What we did to make our Govhack 2019 project on suburbs and a Simcity visualisation.

During GovHack this year, we produced a really neat prototype that visualises Sydney suburb development. We called it “Burra.town”.

true

It was a really fun opportunity to take some time out and just make stupid cool shit. We also took the opportunity to make mapo tofu, a recipe I strongly recommend you to try if you like your spice 😍

At time of writing, the site is still live here, though it is costing me so I might pull it down or consolidate it elsewhere 🤷

We utilised:

  • Observables for front-end state management
  • ThreeJS for the awesome Simcity-esque visualisation engine
  • Heroku for a continuous deployment pipeline, which got us up and running in prod in less than half an hour 🙌
  • Jupyter notebooks and PyTorch to do data scraping

I’m going to just break down some of the different technologies and concepts we used, as this was really the fun part that we got to explore during GovHack.

Table of contents

  • Break it down {:toc}

Observables

This is a pretty simple one; observables are everywhere in web development now. If you use Angular, React or basically any databinding library, you can almost guarantee that it uses some sort of observable stream under the hood to re-render on observable value change.

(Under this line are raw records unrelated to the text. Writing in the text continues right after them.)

{"formula": "Co4Pt5Sb", "sg": "P4/m, No. 83", "case": "double counting: fixed, kelvin: 600", "xc": "r2SCAN+DMFT at 600 K with a fixed double counting, paramagnetic", "paramagnet's gap by DMFT [eV]": 0.0}
{"formula": "Fe4CoB3", "sg": "I4/mcm, No. 140", "case": "u: 7.1, double counting: fixed, bands: r2scan, kelvin: 600", "xc": "r2SCAN+DMFT at 600 K with U = 7.1 eV and a fixed double counting, paramagnetic", "paramagnet's gap by DMFT [eV]": 0.0, "paramagnet's largest lasting local moment along one axis by DMFT [μB]": 0.59, "largest instantaneous local moment along one axis by DMFT [μB]": 1.83}
{"formula": "CoPd2Te2", "sg": "Ibam, No. 72", "case": "double counting: fixed, bands: r2scan, kelvin: 600", "xc": "r2SCAN+DMFT at 600 K with a fixed double counting, paramagnetic", "paramagnet's gap by DMFT [eV]": 0.0, "mass enhancement by DMFT": 1.21, "electronic heat capacity coefficient γ by DMFT, per formula unit [mJ/(mol K²)]": 5.3, "paramagnet's largest lasting local moment along one axis by DMFT [μB]": 0.13, "largest instantaneous local moment along one axis by DMFT [μB]": 1.41}
{"formula": "CoRuS4", "sg": "P21/c, No. 14", "case": "double counting: fixed, bands: r2scan, kelvin: 600", "xc": "r2SCAN+DMFT at 600 K with a fixed double counting, paramagnetic", "paramagnet's gap by DMFT [eV]": 0.0}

SevenNet-0 (machine-learned potential) gives Hg3ZnS2Te2 (P3m1) a second-order elastic constant C44 of 8.46 GPa, a VRH Poisson's ratio of 0.389, a longitudinal wave velocity of the polycrystalline aggregate of 2.785 km/s, a transverse acoustic velocity v_T in polycrystalline form of 1.188 km/s and a Debye temperature from elastic constants of 128.5 K.
r2SCAN+D3(BJ) predicts that 1T-TiS2 (P-3m1) has a second-order elastic constant C44 of 15.54 GPa and a VRH Poisson's ratio of 0.207.
MACE-MPA-0 (machine-learned potential) predicts that Ca4PSe2Cl (I4/mmm) has a second-order elastic constant C44 of 23.06 GPa, a VRH Poisson's ratio of 0.233, a longitudinal wave velocity of the polycrystalline aggregate of 5.161 km/s, a transverse acoustic velocity v_T in polycrystalline form of 3.044 km/s and a Debye temperature from elastic constants of 338.5 K.
PET-OMat-S (machine-learned potential) gives TiNiAgAl (F-43m) a second-order elastic constant C44 of 67.90 GPa and a VRH Poisson's ratio of 0.389.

DFT results

Calculations on cubic (SF$_3$)(BF$_4$) (P2$_1$3) (element: S) with the Bethe-Salpeter equation for an X-ray absorption spectrum (on r2SCAN's bands) yield a σ$_{abs}$ at the first S K-edge XAS peak (BSE) of 1.49 Mb. With the Bethe-Salpeter equation for an X-ray absorption spectrum (on r2SCAN's bands), we obtain for SOF2 (Pmn21) a σ$_{abs}$ at the first S K-edge XAS peak (BSE) of 0.73 Mb. With the Bethe-Salpeter equation for an X-ray absorption spectrum (on r2SCAN's bands), we obtain for orthorhombic ZnBe$_2$S$_3$ (Fdd2) (remark: at one of S's 3 sites) a σ$_{abs}$ at the first S K-edge XAS peak (BSE) of 0.26 Mb. With the Bethe-Salpeter equation for an X-ray absorption spectrum (on r2SCAN's bands), we obtain for rhombohedral SiSF$_8$ (R3) a σ$_{abs}$ at the first S K-edge XAS peak (BSE) of 1.45 Mb. Calculations on 2H-MoS$_2$ (P6$_3$/mmc) with the Bethe-Salpeter equation for an X-ray absorption spectrum (on r2SCAN's bands) yield a σ$_{abs}$ at the first S K-edge XAS peak (BSE) of 0.44 Mb. Calculations on (SOF3)(BF4) (P3m1) with the Bethe-Salpeter equation for an X-ray absorption spectrum (on r2SCAN's bands) yield a σ$_{abs}$ at the first S K-edge XAS peak (BSE) of 1.33 Mb. Calculations on rhombohedral S (R$\bar{3}$) with the Bethe-Salpeter equation for an X-ray absorption spectrum (on r2SCAN's bands) yield a σ$_{abs}$ at the first S K-edge XAS peak (BSE) of 0.65 Mb.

First-principles data

amorphous InGaZnO4, O atom (bonded to 1 In, 1 Ga and 1 Zn; 3.53 Å from the defect) at an O vacancy holding two H (charge 0; as two H on metals; the missing O was bonded to 2 Ga and 1 Zn; nearest metals Ga at 1.9 Å, Zn at 2.1 Å, Ga at 2.5 Å, Ga at 3.1 Å and Zn at 3.4 Å)
functional: LAK on r²SCAN geometries
remark: such values missed their lab check; a learned potential made the glass
C_Q(¹⁷O): 4.74 MHz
With WC, we obtain for HfWO4 (I41md) (remark: doubtful: it includes the strain energy of another functional's geometry) a ΔE<sub>f</sub> of -2.7 eV/atom.
With WC, we obtain for a (10-10)-oriented surface of Au<sub>5</sub>Cu (P-62m) (t<sub>film</sub> = 8.5 Å) (remark: doubtful) a DOS near E<sub>F</sub> (about ±0.2 eV) of 0.301 states/eV per atom.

{"formula": "Cu₂PbO₂", "sg": "C2/c", "case": "applied [100]–[010] shear of +4.5%", "xc": "DFT-LDA", "remark": "doubtful", "harmonic mean of the directional hole effective masses [m_0]": 0.821}
{"formula": "MgHgSe₂", "sg": "R3m", "xc": "DFT (r2SCAN)", "ρ_calc [g/cm³]": 5.703, "mean nearest-neighbour distance [Å]": 2.603, "cell length a [Å]": 4.303, "cell parameter along the c axis [Å]": 20.86, "⟨d⟩ from the Se site to its 4 NNs [Å]": 2.628}
{"formula": "Pd3HgCd3Sn", "sg": "Pm", "xc": "SevenNet-l3i5 (machine-learned potential)", "remark": "without LO-TO splitting", "highest phonon wavenumber at q = 0 (without LO–TO splitting) [cm⁻¹]": 162}
{"formula": "TiTa₂NbN₄", "sg": "P2/m", "case": "lattice parameters set to ZrTa₂NbN₄ values", "xc": "DFT (PBEsol)", "mean nearest-neighbour distance [Å]": 2.197, "⟨d⟩ from the Ti site to its 6 NNs [Å]": 2.187}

DFT results

compound, symmetry, method, interband ε2 at 0.5 eV, interband ε2 at 0.75 eV, interband ε2 at 1 eV, interband ε2 at 1.25 eV, interband ε2 at 1.5 eV, interband ε2 at 2 eV
tetragonal HfTi4Zn, No. 123, r²SCAN, 69, 36, 36, 35, 29, 19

First-principles data

crystal, symmetry, system, method, remark, result, observed
Nb10CoIr, C2/m, -, MACE-MPA-0 (machine-learned potential), doubtful: the cell and its end members may not have kept one structure, Nb5Ir–Nb5Co mixing energy (Cmmm endmembers as reference) -7.050 meV/atom, -
ScAu2Sb, I4/mmm, -, mBEEF, -, ΔH_f -0.63 eV per atom, -
Hf6Al3CN2, C2/m, -, r2SCAN-L, -, DOS within ~0.4 eV of E_F 0.310 states/eV per atom, -
V3Mo, Immm, -, PET-OMAD-S (machine-learned potential), -, lowest optical phonon frequency at Γ (imaginary shown as negative) 189.0 cm^-1, -
KSeBiS, Cm, -, r2SCAN meta-GGA, -, V/N 32.0 Å³ per atom, -
Mg2SnGeN4, Pmn2_1, -, r2SCAN meta-GGA, without LO-TO splitting, highest Γ-point phonon frequency 729 cm^-1, -
Ga4PSb3, P3m1, -, r2SCAN+SOC, -, DOS within ~0.2 eV of E_F 0.028 states/eV per atom, -
MoP2, C2/m, +1.5% biaxial strain in the (001) plane, PET-OMat-S (machine-learned potential), -, V/N 15.0 Å³ per atom, -
Rb2NaAgTiS4, C222, -, HLE17, -, electron effective mass 2.37 mₑ, -
TiZrSnC, P6_3mc, -, MACE-MPA-0 (machine-learned potential), -, bulk modulus B 140 GPa, -
B2 MnZn, Pm-3m, -, HSE06 hybrid DFT, -, V/N 15.6 Å³ per atom, volume 14.47 Å³/atom (diffraction)
half-Heusler CoNbSb, -, on the lattice of CoZnSb, HISS, -, calculated energy gap 0.00 eV, -
LiZnSBr, P3m1, -, r2SCAN meta-GGA, -, isotropic average of the lattice thermal conductivity tensor at 300 K 7.947 W/mK; lattice thermal conductivity perpendicular to the c axis at 300 K 9.328 W/mK; κ_ph ∥ c at 300 K 5.184 W/mK; directionally averaged lattice thermal conductivity at 300 K without isotope scattering 8.228 W/mK, -
rhombohedral NaN3, -, -, r2SCAN meta-GGA, -, "relative permittivity ε_r (electronic contribution, averaged over directions) 2.272; isotropically averaged refractive index n(λ → ∞) 1.508; extraordinary minus ordinary refractive index 0.404", "electronic permittivity 2.2, refractive index 1.38 (in the basal plane), size of the birefringence 0.36 (at 589 nm)"
RuPtCoNi5, P4/mmm, -, HSE06 hybrid DFT, -, ΔH_f -0.12 eV per atom, -
TeO3, Pnna, -, DFT (PBEsol), without LO-TO splitting, highest Γ-point phonon frequency 799 cm^-1, -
Calculated properties

We ran LDA on ordered Sc₀.₇₅Al₀.₂₅N (R3̄m, rhombohedral) and found that its average volume per atom is 10.2 Å³ per atom.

We were reluctant to choose a data binding library upfront as we just wanted to move fast and with minimal overhead, so we did what any sane developer should do: we subscribed to observable streams and wrote straight out to the DOM 😎

const loadingRegion$ = new Rx.ReplaySubject<boolean>(1);

// Subscribe to the loadingRegion$ boolean stream;
// the inner function will run every time you call
// loadingRegion$.next(loading) and populate the value "loading".
loadingRegion$.subscribe((loading: boolean) => {
    // Update the randomise button to be disabled when regions loading
    document.querySelector("#randomise-btn")
            .toggleAttribute('disabled', loading);
    // Update the disabled value of the randomise button to be disabled when regions loading
    randomRealSuburbBtn.toggleAttribute('disabled', loading);
});

// Will run the subscription
loadingRegion$.next(true)

// Will run the subscription again
loadingRegion$.next(false)

Towards the end, it did start to feel a little mechanical and slowed our progress down as we started to develop more complex interfaces, especially when it came to extrapolating future growth (we never got this fully working).

But it was surprisingly easy to build all of this and have it “just work”. I really like observables and am keen to use them again for future simple quick hack jobs.

ThreeJS

I’ve had limited success with 3D graphics development in the past. It’s the sort of thing that I’d love to do but never really dug deep into and I don’t have a lot of use cases for it.

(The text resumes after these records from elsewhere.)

WC gives a freestanding sheet of 2H-tantalum disulphide (P6_3/mmc) (2-layer stack) a work function of 6.03 eV. Experimentally, TaS2 (P63/mmc) has a work function of 5.6 eV.
r2SCAN gives the (001) facet of tungsten molybdenum silicide (W2MoSi6) (C222) (d_slab = 13.2 Å) a work function of 4.21 eV.
PBEsol gives the (100) facet of nickel palladium silicide (NiPdSi2) (P2_1) (d_slab = 13.5 Å) a work function of 4.88 eV.
PBE predicts that the (11-20) facet of gallium monoarsenide (GaAs) (P6_3/mmc) (d_slab = 3.8 Å) has a work function of 5.38 eV. In the lab, GaAs (zincblende, F-43m) shows a work function of 4.71 eV.
LDA predicts that a freestanding sheet of Sn2GeTe4Se2 has a work function of 5.53 eV.
LDA gives a freestanding sheet of platinum telluride (PtTe) (R-3m) (2-layer stack) a work function of 4.78 eV.
r2SCAN gives the (100) surface of WTiO4 (I-4m2) (7.9 Å film) a work function of 4.00 eV.
rev-vdW-DF2 predicts that a freestanding sheet of 1T-iron dichloride (1L) has a work function of 5.69 eV.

Computed values

monoclinic CsBSe$_{3}$ [P2$_{1}$/c] by r2SCAN meta-GGA => electron self-trapping energy 0.94 eV, depth of the self-trapped electron's level 1.86 eV
tetragonal tricadmium silicate [P4/nmm] by r2SCAN meta-GGA (remark: no self-trapped carrier was found) => electron self-trapping energy 0.00 eV, self-trapping energy of an electron on a metal or metalloid 0.00 eV
orthorhombic perovskite strontium zirconate [Pnma] by r2SCAN meta-GGA (remark: no self-trapped carrier was found) => electron self-trapping energy 0.00 eV, self-trapping energy of an electron on a metal or metalloid 0.00 eV
tetragonal SnGeO$_{4}$ [I4$_{1}$md] by r2SCAN meta-GGA (remark: no self-trapped carrier was found) => electron self-trapping energy 0.00 eV, self-trapping energy of an electron on a metal or metalloid 0.00 eV
delafossite CuGaO2 [R-3m] by r2SCAN meta-GGA (remark: no self-trapped carrier was found) => electron self-trapping energy 0.00 eV
Sr3Sn2O7 [Cmcm] by r2SCAN meta-GGA (remark: no self-trapped carrier was found) => electron self-trapping energy 0.00 eV, self-trapping energy of an electron on a metal or metalloid 0.00 eV
brownmillerite barium indate by r2SCAN meta-GGA (remark: no self-trapped carrier was found) => electron self-trapping energy 0.00 eV
sodium niobate (phase Q) by r2SCAN meta-GGA (remark: no self-trapped carrier was found) => electron self-trapping energy 0.00 eV
monoclinic Ta$_{12}$MoO$_{33}$ [C2] by r2SCAN meta-GGA (remark: no self-trapped carrier was found) => electron self-trapping energy 0.00 eV
monoclinic SnNbO$_{4}$ [Cm] by r2SCAN meta-GGA (remark: no self-trapped carrier was found) => electron self-trapping energy 0.00 eV
tetragonal germanium ditelluride [I$\bar{4}$2d] by r²SCAN+rVV10 (remark: no self-trapped carrier was found) => electron self-trapping energy 0.00 eV, self-trapping energy of an electron on a metal or metalloid 0.00 eV
monoclinic Na$_{2}$UTiO$_{6}$ [P2$_{1}$/c] by r2SCAN meta-GGA => electron self-trapping energy 0.78 eV, depth of the self-trapped electron's level 1.51 eV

This was the first chance I got to concentrate on doing some 3D graphics with ThreeJS. ThreeJS is a library that abstracts the gnarly parts of WebGL and gives you a (relatively speaking) simple canvas to work with.

true

I don’t have a great deal to say about ThreeJS, but I did like the power afforded by the library over something like Isomer, especially now that Isomer seems to be on hold.

The AI and data-munging bits

Jupyter notebooks

Jupyter notebooks are fucking awesome, hands down. They were the backbone of our jerry-rigged data processing pipeline.

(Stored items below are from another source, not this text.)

Simulation summary

compound & symmetry & case & theory & remark & result \\
\hline
SiF$_{3}$(CH$_{3}$) + H$_{2}$O reaction yielding CH$_{4}$ + SiF$_{3}$(OH) in water & - & undissociated molecules at 1 mol/L in pure water, no explicit solvent & ωB97M-V/SMD//B3LYP-D4 & checked against only a few measurements & ΔG of reaction (25 °C) -81.3 kJ/mol; ΔE$_{elec}$ of reaction -70.7 kJ/mol \\
Ta & Im-3m & Nb_Ta at the (112) CTB, after sliding sideways from the ideal structure & PBEsol on r2SCAN geometries & not checked against measurements & E$_{seg}$ at the site nearest the fault plane, negative for binding 0.046 eV; segregation energy at the lowest-energy site near the fault (negative = bound) -0.033 eV \\
gaseous SiPh & - & name: phenylsilicon & PBE0-D3(BJ)//ωB97X-D3(BJ) & not checked against measurements & IE_v 6.81 eV; adiabatic ionisation potential (AIP) 6.62 eV; vertical EA 1.24 eV; electron affinity E(optimized neutral) − E(optimized anion) 1.32 eV; vertical electron detachment energy of the anion 1.30 eV \\
surface reaction Mo(NH)F$_{2}$(ads) → MoF$_{2}$(ads) + NH(ads) on Mo/N-terminated β-Mo$_{2}$N(001) & - & - & rev-vdW-DF2 & this method missed its lab check & transition-state energy relative to the adsorbed reactant 1.24 eV \\
pair of neutral F and Cl atoms in vacuum & - & lowest electronic state found, classical scattering by the repulsive part of the potential, by centre-of-mass energy & scalar-relativistic LDA & not checked against measurements & momentum-transfer cross section at 100 eV 2.04 Å²; momentum-transfer cross section at 300 eV 1.23 Å²; momentum-transfer cross section at 1000 eV 0.547 Å²; momentum-transfer cross section at 3000 eV 0.218 Å² \\
N_O defect in a-In-Zn-O (In/Zn = 1/1) & - & at an O site originally bonded to Zn at 1.95 Å, In at 2.05 Å, In at 2.11 Å & HISS & a learned potential made the glass; not checked against measurements, and a related check on crystals missed; one site in one model & O vacancy filling energy relative to ½N$_{2}$ (q = 0 empty, q = -1 filled, E$_{F}$ at the CBM, negative if exothermic) 0.52 eV; O vacancy filling energy relative to ½N$_{2}$ (q = +2 empty, q = -1 filled, E$_{F}$ at the CBM, negative if exothermic) -0.06 eV \\
electron attachment to an isolated SnCl$_{2}$(NH$_{2}$) molecule with dissociation into neutral SnCl$_{2}$ and the NH$_{2}$⁻ anion & - & - & r2SCAN-D4//ωB97X-D3(BJ) & not checked against measurements & thermochemical reaction threshold ΔE(0 K) 0.77 eV \\
surface-hydroxylated m-ZrO$_{2}$(-111) (4.5 OH_br/nm²) & - & surface Zr atom (bonded to 6 O, and to F of the adsorbate; 1.5 Å below the adsorbate-free surface's top heavy atom) beside reacted XeF2 (split into Xe (with no bond to the surface) and 2 × F (on Zr)), coverage 0.75 per nm² & HSE06 ΔSCF on r2SCAN+rVV10 geometries & its lab check passed, but had no case like this; other products may be lower; less sure for a transition metal in a compound & Zr 3d5/2 BE shift from the substrate signal -0.13 eV \\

They are useful for getting a good feedback loop when doing complex data munging (don’t underestimate the power of this). They can also be really good documentation for the future.

Theoretically, given similar datasets with localities, zoning information, and socioeconomic data about the locality, anyone can clone our repo, and build their own version of burra.town with the scripts we’ve written and a bit of tweaking.

Plus, Github has built-in support for Jupyter notebooks in their file viewer, so you can click this link and see what running the notebook locally would look like.

PyTorch

PyTorch powered the machine learning model we used to generate suburb names randomly when generating new suburbs.

true

How did we do it?

Our model utilises a recurrent neural network, and we trained it using a window of four letters (i.e. given four letters, predict the fifth letter, ad infinitum). This relies on an initial data processing step that happens offline in Jupyter, and then running the neural net on the server for predicting new suburb names.

If you’re curious about what the heck a recurrent neural network is, take a gander at this famous article that made them super popular.

The offline bit

We grab all the “locality” names from the polygon file we use in the similarity map, and then we use them to train our model by repeatedly feeding them in chunks of four letters, and then asking it to make predictions for the fifth letter, then telling it if it’s “right” or not, ad infinitum for about a minute.

The online bit

We load up the trained net, then repeatedly generate new suburbs by sampling from the net. This sounds a bit hand-wavey, because it is. I recommend checking out the code in names.py.

Honorable mention: self-organising maps

Self-organising maps are kinda having their moment in 2019. They’re a strand of machine learning involving taking a set of data that can be plotted on two or more axes (i.e. a map), then moving them around the map to put them closer to other data that are similar.

That’s…a bit abstract so lets take an example.

For example, if we take a map of the world, and take a bunch of socioeconomic data on countries like GDP, life expectancy, freedom of the press, we can run that through a self organising map and it should “cluster” the countries that are similar.

This will probably result in, for example, wealthy western countries like America, the UK and Australia clustering near each other, while other countries that they “dislike” may cluster together.

The real neat part comes when you start highlighting different facets in that data and see how the self-organising map came to its conclusions. For example - if you highlight GDP from blue to red (where blue = 0, and red = max GDP around the world), you should see several clusters of “red” and “blue” around the place where countries with similar GDP are near each other.

We didn’t end up using a self-organising map, as we found having a simple similarity score was enough for our heatmap of similar suburbs. But I’d love to play around with them in the future.